Saturday, November 20, 2010

Social Conditioning

So I was up late on The Facebooks and the posts refreshed.  A friend of mine had just posted about how a stranger just called her fat.

I was all like: "Nah, you're beautiful."

And then she was all like: "Yeah, I know, which is why it was so weird that they said it."*

And I became shocked into enlightenment, like some zen koan.  I had completely missed the point.  She wasn't saying it because the comment had begun to jab into her confidence and she needed affirmation.  She was saying it because she thought it was strange for a stranger to say such a thing unprovoked.

I've spent so much time around people with low self-esteem that I've been conditioned to have a knee-jerk response to counter any negative comment.  Like some Pavlovian Complement Dog.  I say things just because I think it's the expected response, like:

"Marco."
     "Polo."

"You remind me of a babe."
     "What babe?"

"And the void would be calling."
     "Oh Riff Raff!"

"They think I'm fat."
     "Nah, you're beautiful."

It doesn't matter that it's true;  I don't like to speak without thinking.  It's a contributor to mob mentality.
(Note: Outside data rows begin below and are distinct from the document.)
Simulation summary

| crystal | case | functional | remark | result |
|---|---|---|---|---|
| silicon-rich hydrogenated amorphous silicon nitride (SiN:H) with 13% H (modelled as Si52N56H16) | reaction Si-Si + H2O → Si-OH + H-Si of one molecule with one Si-Si bond, at one 2.34 Å bond picked as typical, with the attacked Si bonded to 3 N and 1 Si, and the leaving Si to 2 N and 2 Si at angles of 98°, 118° and 121° to the bond | transition-state theory on r2SCAN+rVV10 | not checked against measurements; the glass is a bond-switching model; may be several orders of magnitude too high; leaves out any barrier to the bond's final parting; no tunnelling or back reaction | log10 of the rate constant in s⁻¹ from the pre-reaction complex at 25 °C -1.1; log₁₀ k_eff (effective rate per bond in s⁻¹, equilibrium with 1 bar gas, 25 °C) -21.8 |
| polar orthorhombic (Pca21) Hf0.5Zr0.5O2 with C on 3.12% of the cation sites | stress-free, one quasi-random Zr16Hf15CO64 cell, single domain, axis 1 the long one and 3 along the polarization as counted from fluorite | LDA | not checked against measurements | piezoelectric strain constant d33 -2.2 pm/V; piezoelectric strain constant d31 -1.1 pm/V; piezoelectric strain constant d32 -2.2 pm/V; piezoelectric strain constant d15 -1.7 pm/V; piezoelectric strain constant d24 7.3 pm/V; clamped-film piezoelectric coefficient d33,f along c -3.29 pm/V |
| Ge(111) with a monolayer of H (one on each outermost Ge atom) | etch step (*Ge)GeF3 + HF(g) → *GeH + GeF4(g) (HF breaking the last Ge-Ge back bond; once the site has reacted with 2 HF), 1.25 nm² cell | r2SCAN+rVV10 | may include the relief of strain in an etched pit; other bonds change too; the product probably lies well above its usual form | outward surface dipole change per cell from before to after the step, with any gas-phase product removed 0.56 e Å |
| surface decomposition of SiHCl* to SiCl* + H* on the Si termination of NbSi2(10-12) | - | rev-vdW-DF2 | not checked against measurements | ΔE_rxn (species adsorbed separately) -0.41 eV |
| one germanium atom incorporated on the titanium sublattice of C54-type TiSi2 at 1.8 Å below the silicon-terminated (111) face | axes a < b < c, Ge relaxes off the site | r2SCAN+rVV10 on rescaled rev-vdW-DF2 geometries | the same calculation in rev-vdW-DF2 missed its lab check on pure metals; the clean surface is partly reconstructed | Ge_Ti defect formation energy with chemical potentials from solid Ge and solid Ti 3.35 eV; ΔE_seg (this site minus the equivalent site at 4.7 Å depth) -1.37 eV |
| adsorbate-free Mo(110) | reaction OMe* → O* + CH3* (ligand's decomposition on a metal; following MeOH → OMe* + H), 1.12 nm² cell | RPBE//r2SCAN+rVV10 | not checked against measurements | reaction energy -1.31 eV |
| amorphous La2Si2O7 | reaction La-O + H2O → La-OH + H-O of one molecule with one La-O bond, at one 2.64 Å bond picked as typical, with the attacked La bonded to 8 O, and the leaving O to 1 Si and 3 La at angles of 94°, 98° and 113° to the bond | r2SCAN+rVV10 | this method missed its lab check on reaction energies; a learned potential made the glass; other bonds change too; the search is unsure in glasses with a metal; the attacked bond doesn't fully break | reaction energy ΔE referenced to the isolated molecule and the bare glass, negative if favorable -0.31 eV |
| gas-phase reaction AlF3(OH2) → AlF3 + H2O | - | ωB97M-V//PBE0-D3(BJ) | this method missed its lab check | bond strength as the dissociation enthalpy at T = 298 K 123.2 kJ/mol; reaction Gibbs free energy at 298 K and 1 bar 86 kJ/mol; reaction Gibbs free energy at 500 K and 1 bar 61 kJ/mol; reaction Gibbs free energy at 700 K and 1 bar 36 kJ/mol |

Well no more!  From now on I maintain conscious awareness of every word.  No more auto-pilot.  No more call and response method of conversation.  I vow to say what I mean, and mean what I say.

This will last right up until I absentmindedly walk by a coworker and they say "S'up?" and I respond "Good."

*That's not quite how it went down, I was just paraphrasing and over-simplifying... parasimplifying?... yeah, I was parasimplifying for the sake of expediency.  Which has now been negated by the over-phrasing.